Image from Complete Homes


Sheffield 2018


We couldn’t miss off an episode that is so close to home, but that’s not the only reason why this project made the list.


This project on the site of an old corn mill set out to build two new homes for a budget of £350,000 - you’ve got to watch it to find out if they did! - one for Jon and one for Nik, who are twin brothers.


They drive the same car and have identical dogs, but will their homes be identical? Both incorporate a mix of exposed block work and steel work along with other finishes that are nods to Sheffield’s industrial past, but each adds their own personal touch to their homes.

Image from Homes & Property


Galloway 2019


We’re dog lovers at Plans For Extensions, so we’re well on board with Jeannette and Andy building their forever home on the Scottish coast so their Newfoundlands can enjoy the beach.


Obviously there’s more to it than that. This episode really proves you can build anywhere, at any time of year as long as your team is experienced enough and willing. A Winter in Sheffield is still probably more appealing to builders than Spring in Galloway judging by this episode.
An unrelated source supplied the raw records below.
Estimates, from a fitted model

ML-estimated band gap [electron-volts]:
S₁₃SiSn₃Tb₄ | 1.9
Eu0.85Zn0.15PrCuS3 (Pnma) | 1.8
IrSbYO4Cl0.7I0.3 | 1.9
Tl₁.₈₅Rb₀.₁₅Mn₂O₇ | 1.6
GaSSb | 1.5
Br₅GeLa₃ | 1.0
Rb₂Mo₁.₉Ti₀.₁Se₂O₁₁ | 3.1
Li₁.₁₅Cu₀.₈₅ZnSnS₄ | 2.0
Output of a DFT surrogate for materials that may not exist (not first-principles results)

Task: estimate the ML-r2SCAN+rVV10 with HSE06 band edges result for rock-salt MgO(100) on an orthorhombic LaAsTe(100) substrate, lattice match 2.
Answer: valence offset (film less substrate) -3.90 eV

Task: estimate the ML-r2SCAN+rVV10 result for W(110) on Nb2C(01−12) (anti-CdI2 structure) (remark: this method failed a lab check).
Answer: work of separation 4.27 J/m²

Task: estimate the ML-r2SCAN+rVV10 result for amorphous Ti13Se57Te30 (remark: a learned potential made the glass).
Answer: Young's modulus 19.5 GPa

Q: What does ML-r2SCAN+rVV10 with HSE06 band edges give for a tetragonal Ta5Si3(110)/cubic GaAs(110) Schottky contact (remark: this method failed a lab check)?
A: The electron barrier is 0.73 eV.

Task: estimate the ML-r²SCAN result for an YbSr5In3(10-11) slab in P-62m.
Answer: work function 2.67 eV

Q: What does an ML model of the study of a defect (r2SCAN, against HSE06's band edges) give for interstitial hydrogen in Ba3Sn2Te6 in R-3c (remark: further charges may be stable)?
A: The defect's formation energy in mid-gap, under the growth that favours it is 1.40 eV.

Q: What does ML-r2SCAN+U and PBEsol+U give for Fe3(VO4)2 in P2_1/c?
A: The static dielectric constant is 13.6.

Task: estimate the ML-r²SCAN result for Ca2B2S6 in P2_1/c.
Answer: static dielectric constant 9.3

Task: estimate the ML-r²SCAN result for the (010) surface of Ni2(CH2O2N)(BO3) in Ama2.
Answer: ionization potential 5.47 eV

Task: estimate the ML-r²SCAN result for Bi7O5F11 in C2.
Answer: electronic permittivity 3.92

Task: estimate the ML-r2SCAN+rVV10 with HSE06 band edges result for a tetragonal TiSb2(112)/hexagonal Nd2O3(0001) Schottky contact (remark: this method failed a lab check; 4f levels left out).
Answer: electron barrier 1.67 eV

Task: estimate the ML-r²SCAN result for LaPt2Zn4 in P4_2/mnm.
Answer: resistivity at 300 K 23.5 μΩ cm

Task: estimate the ML model of the study of adsorption in HSE06 (starting from r2SCAN's structures) result for a SrIrAl(1 1 2) slab in P4/nmm.
Answer: adsorption energy of NH3 by HSE06 -0.94 eV

Task: estimate the ML-HSE06 + spin-orbit coupling result for a MgZnO (Mg content 37.5%)/InAlN (In content 18.75%) heterostructure on ZnO(0001) (remark: this method failed a lab check).
Answer: hole barrier from the first layer into the second 0.03 eV

Q: What does ML-r²SCAN give for the (01-11) surface of ScAlFe5Ni2Rh3 in P3m1?
A: The work function is 4.04 eV.

Q: What does ML-r2SCAN+rVV10 with HSE06 band edges give for a fcc Pt(111)/cubic CdS(110) Schottky contact (remark: this method failed a lab check)?
A: The electron barrier is 0.21 eV.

Ti<sub>3</sub>Se<sub>4</sub>Br<sub>2</sub> (C2/m) was studied in ML-r2SCAN meta-GGA, where its E<sub>form</sub> equals -1.36 eV per atom.
Within ML-r2SCAN meta-GGA, ZnCu2 (Cmcm) is found to have an ω<sub>p</sub> of 8.85 eV.
Ra<sub>8</sub>ZrTi<sub>7</sub>O<sub>24</sub> (radium zirconium titanium oxide) (I4mm) was studied in ML-HSE06 hybrid DFT, where its clamped-ion dielectric permittivity ε(∞) equals 4.80.
Ca<sub>2</sub>LaW<sub>4</sub>O<sub>12</sub> (calcium lanthanum tungsten oxide) (Pm) was studied in ML-HSE06 hybrid DFT, where its estimated VBM–CBM gap equals 0.75 eV.
Within ML-r2SCAN meta-GGA, Ni<sub>2</sub>(HPO<sub>3</sub>)<sub>2</sub>·5H<sub>2</sub>O (P-1) is found to have a hole effective mass of 15.8 m₀.
Within ML-r2SCAN+rVV10 with HSE06 band edges, a film of monoclinic TaON(100) on rhombohedral Al<sub>2</sub>O<sub>3</sub>(01-12), fit 2 is found to have a valence band offset (TaON relative to Al<sub>2</sub>O<sub>3</sub>) of 1.56 eV.
Within ML-r2SCAN+rVV10, C<sub>6</sub>H<sub>15</sub>N<sub>3</sub>OP<sub>2</sub> (P-3) is found to have an estimated VBM–CBM gap of 4.63 eV.
glassy Co<sub>0.77</sub>Nb<sub>0.1</sub>Si<sub>0.13</sub> was studied in ML-r2SCAN meta-GGA (remark: a learned potential made the glass; the modulus is about 15% above a fully relaxed glass's), where its modulus of elasticity in tension equals 167 GPa.
cubic CaS(100) on kesterite Cu<sub>2</sub>ZnSnS<sub>4</sub>(100) was studied in ML-r2SCAN+rVV10 (remark: this method failed a lab check), where its work of separation equals 0.31 J m⁻².
LaGe on InGaAs<sub>2</sub>(001) was studied in ML-r2SCAN with HSE06 band edges (remark: this method failed a lab check), where its n-SBH equals -0.39 eV.
Within ML-r2SCAN+D4, LuScS<sub>3</sub> (lutetium scandium sulfide) (P2<sub>1</sub>/m) is found to have an isotopically pure average lattice thermal conductivity at room temperature (r2SCAN, BTE) of 4.8 W/m-K.
Within ML-r2SCAN+rVV10, orthorhombic AlInN<sub>2</sub>(010) [wurtzite (10-10)] on trigonal Pr<sub>2</sub>O<sub>3</sub>(0001) (remark: this method failed a lab check) is found to have a work of separation of 1.58 J m⁻².
Within ML-r2SCAN with HSE06 band edges, Hf<sub>2</sub>Si on Ge(111) (remark: this method failed a lab check) is found to have an n-SBH of 0.55 eV.
NaCaAs (P1) was studied in ML-r2SCAN+rVV10, where its E<sub>form</sub> equals -1.01 eV per atom.
tetragonal Ba<sub>2</sub>ZrO<sub>4</sub>(001) on cubic Y<sub>2</sub>O<sub>3</sub>(110) was studied in ML-r2SCAN+rVV10 (remark: this method failed a lab check), where its work of separation equals 1.42 J m⁻².
Within ML-r2SCAN+rVV10, Zn<sub>2</sub>BeCl<sub>6</sub> (zinc beryllium chloride) (C2/c) is found to have an estimated VBM–CBM gap of 5.05 eV.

# Output of a DFT surrogate for possibly hypothetical materials (not first-principles results)

HfIr (P213), (201) surface by ML-DFT (PBEsol) -> workfunction 4.07 eV
Ta3Ir12Ga2(0 1 0) (C222, #21) by ML-DFT (PBEsol) -> workfunction 4.48 eV
MnGa3(1 0 0) (P4_2/mnm, #136) by ML-DFT (r2SCAN) -> workfunction 4.25 eV
Rh2ZnGe (Fm-3m), (331) surface by ML-DFT (r2SCAN) -> workfunction 4.67 eV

Compound  Space group  Theory  Specific surface energy [J/m2]
monoclinic Ba3In3N5(201) surface  C2/c, monoclinic  ML-r2SCAN meta-GGA  0.69
triclinic Te17La12(100) surface  P1, triclinic  ML-r2SCAN+rVV10  0.64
Output of a DFT surrogate for possibly hypothetical materials.

- BaGeF₆(112̄0) deposited on hexagonal CdSe(0001)A: ML-r²SCAN+rVV10 with HSE06 band edges valence band offset Ev(film) − Ev(substrate) -4.96 eV
- Ge₂Sb₂Te₅(0001) deposited on Ag₂SO₄(001): ML-r²SCAN+rVV10 with HSE06 band edges valence band offset Ev(film) − Ev(substrate) 1.52 eV
- TlErS₂(0001) deposited on Ba₂PdF₆(100): ML-r²SCAN+rVV10 with HSE06 band edges (remark: 4f levels left out) valence band offset Ev(film) − Ev(substrate) 3.19 eV
- AgCu₂PS₄(110) deposited on ZnAl₂O₄(111), lattice match 3: ML-r²SCAN+rVV10 with HSE06 band edges valence band offset Ev(film) − Ev(substrate) 1.51 eV
- Au₂O₃(100) deposited on ZnSe(111)A: ML-r²SCAN+rVV10 with HSE06 band edges valence band offset Ev(film) − Ev(substrate) -0.67 eV
- Pnma CaZrO3(010) on P-4m2 HgCdTe2(001) [zincblende (100)]: ML-r²SCAN+rVV10 with HSE06 band edges valence band offset Ev(film) − Ev(substrate) -2.34 eV
- R-3m CuGaO2(01-12) on Pnma GeSe(001): ML-r²SCAN+rVV10 with HSE06 band edges valence band offset Ev(film) − Ev(substrate) -0.72 eV
- BaTe₂(101) deposited on YPtSb(110): ML-r²SCAN+rVV10 with HSE06 band edges valence band offset Ev(film) − Ev(substrate) -0.75 eV
- P-4m2 InGaAs2(112) [zincblende (110)] on I41/a BaMoO4(001): ML-r²SCAN+rVV10 with HSE06 band edges valence band offset Ev(film) − Ev(substrate) 4.01 eV
- SrTiO₃(110) deposited on La₂SiO₅(101̄): ML-r²SCAN+rVV10 with HSE06 band edges valence band offset Ev(film) − Ev(substrate) 0.17 eV
- monoclinic Al₂O₃(100) deposited on BiInO₃(010): ML-r²SCAN+rVV10 with HSE06 band edges valence band offset Ev(film) − Ev(substrate) -0.57 eV
- Pca21 ZrO2(100) on Fd-3m MgRh2O4(110): ML-r²SCAN+rVV10 with HSE06 band edges valence band offset Ev(film) − Ev(substrate) -1.92 eV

{"compound": "Cu2Ge8Sb2Te11Se", "space_group": "R3m", "method": "ML-HSE06", "estimated band-gap energy [eV]": 0.63}
{"compound": "MnN18Nb35", "space_group": "No. 1", "method": "ML-r²SCAN", "shear modulus [GPa]": 128}
{"compound": "O13Re2Se2", "space_group": "No. 36", "method": "ML-r²SCAN+U+rVV10", "ΔEf [eV per atom]": -1.09}
{"compound": "amorphous 35.1Al2O3·50GeO2·14.9SiO2", "method": "ML-r²SCAN", "remark": "a learned potential made the glass", "static relative permittivity": 7.7}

Estimates, from a fitted model

For TlNi3: ML-estimated resistivity ≈ 57 μΩ·cm
For La0.5Ce0.5NiTl4: ML-estimated resistivity ≈ 232 μΩ·cm
For ErNi2As2: ML-estimated resistivity ≈ 68 μΩ·cm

Predictions of a model fitted to DFT for known or invented materials (not simulated directly).

potassium tetrafluoronickelate(II) [C2/m] was studied in ML-r2SCAN+U (remark: without LO-TO splitting), where its top optical phonon equals 466 cm-1.

Within ML-HSE06 hybrid DFT, Mn2LiPS4 [Cc] is found to have an energy of formation of -0.94 eV/atom.

diamond (001) covered by Ta5Si3 was studied in ML-r2SCAN with HSE06 band edges (remark: this method failed a lab check), where its electron barrier equals 4.17 eV.

Within ML-r2SCAN meta-GGA, Nb4In2C3 [P-3m1] is found to have a phonon-limited resistivity at 300 K of 28.6 μΩ cm.

amorphous Fe90Mg10 oxide was studied in ML-r2SCAN meta-GGA (remark: a learned potential made the glass), where its static dielectric constant equals 14.7.

amorphous Si19Se52Te29 was studied in ML-r2SCAN meta-GGA (remark: a learned potential made the glass), where its static dielectric constant equals 11.0.

GaRuRhV [F-43m] was studied in ML-r2SCAN meta-GGA, where its energy of formation equals -0.54 eV/atom.

Within ML-r2SCAN meta-GGA, Mo2SnO8 [C2] is found to have an energy of formation of -1.94 eV/atom.

a crystalline BeCr/HfO2 stack was studied in ML-r2SCAN meta-GGA (remark: a learned potential made the glass), where its unrelaxed work of separation equals 3.02 J/m².

Cu2HgSiTe4 (001) [I-42m]/InF3 (10-14) [R-3c] was studied in ML-r2SCAN+rVV10 with HSE06 band edges, where its valence offset (film less substrate) equals 5.22 eV.

amorphous Pt57Si43 oxynitride with 24% N was studied in ML-r2SCAN meta-GGA (remark: a learned potential made the glass), where its formation energy equals -1.86 eV/atom.

the (1 1 -1) Am2V2O9 surface [C2/c] (from the bulk band edges) was studied in ML-HSE06 hybrid DFT, where its ionization energy equals 7.97 eV.

Mg3CdO4 [Pmn21] was studied in ML-r2SCAN meta-GGA, where its mean electron mass equals 0.35 m_e.

Within ML-r2SCAN+rVV10, BiLaTe3 [R3m] is found to have a mean lattice thermal conductivity with one isotope of each element at 300 K by the Boltzmann equation in r2SCAN of 1.80 W/(m K).

TlFe3V2S8 [P2] was studied in ML-r2SCAN meta-GGA, where its hole mass equals 4.0 m_e.

Within ML-r2SCAN+rVV10, MgSb5I2N9Cl12 [R-3m] (remark: without LO-TO splitting) is found to have a top optical phonon of 1979 cm-1.

Ga2CaTe4 [Cccm] was studied in ML-r2SCAN+rVV10 (remark: without LO-TO splitting), where its top optical phonon equals 244 cm-1.

Si5As6O25 [P-1] was studied in ML-r2SCAN meta-GGA, where its predicted band gap equals 4.12 eV.

The (101) surface of BaGdAgSe3 [Pm] was studied in ML-r2SCAN meta-GGA, where its ionization energy equals 5.17 eV.

the PbZr0.25Sn0.75O3/Sr0.5Pb0.5Zr0.75Sn0.25O3 interface (substrate: BaZrO3(001)) was studied in an ML model of a dielectric-dependent hybrid+SOC (remark: this method failed a lab check), where its hole barrier from the first layer into the second equals -0.05 eV.

the (1 0 0) AlCu2Ba2 surface [Immm] was studied in ML-r2SCAN meta-GGA, where its surface energy equals 0.45 J/m2.

the β-Al0.5In0.25Ga1.25O3/β-Al1.5In0.25Ga0.25O3 interface (substrate: β-AlGaO3(001)) was studied in an ML model of a dielectric-dependent hybrid+SOC (remark: this method failed a lab check), where its electron barrier from the first layer into the second equals 0.72 eV.

largely disordered Ta3Sr on amorphous HfSiO4 with 4.5 O/nm² between them was studied in ML-r2SCAN meta-GGA (remark: a learned potential made the glass; this method failed a lab check), where its effective work function equals 3.67 eV.

SrNi on amorphous Al2O3 was studied in ML-r2SCAN meta-GGA (remark: a learned potential made the glass), where its unrelaxed work of separation equals 2.00 J/m².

Image from Express Bifolds


Warwickshire 2019


This episode is one of our favourites because it shows that you can have something that’s not only accessible but that’s still beautiful too. Not all accessible design has to be clunky or utilitarian.


There are well thought out accessibility solutions for Mark such as a kitchen with work surfaces at the right height, a consistent floor level throughout so he can easily move between rooms, even down to windows at the right height for him to see the stunning views from the new barn, but none of it comes at the cost of ruining the design vision he has for it.


Some compromises do have to be made and personal circumstances change for both Mark and his wife who is project manager for the build, but the project goes to show with clever design solutions you can build something that’s practical and stylish.

Image from Daily Mail


Hull 2019


This episode sounds outlandish but is maybe more relatable than most. Yes, Richard and Felicia plan to build a home in an old water tank, but their budget of £150,000 is more relatable than those that spend closer to £1,000,000.


Their project is obviously still worthy of Grand Designs and is still pretty big, but it is just enough for their needs as a family.


Are the walls of the tank structurally sound enough to become the walls of their new home? After a collective sigh of relief when they are, the family comes up against another hurdle - a life threatening illness.


If you held on through the emotional roller-coaster, you do get to see this project near completion. The family are able to live in their design even though some parts are still unfinished. Probably a more realistic ending to an episode of Grand Designs, a family able to enjoy their home while work continues to finish it off.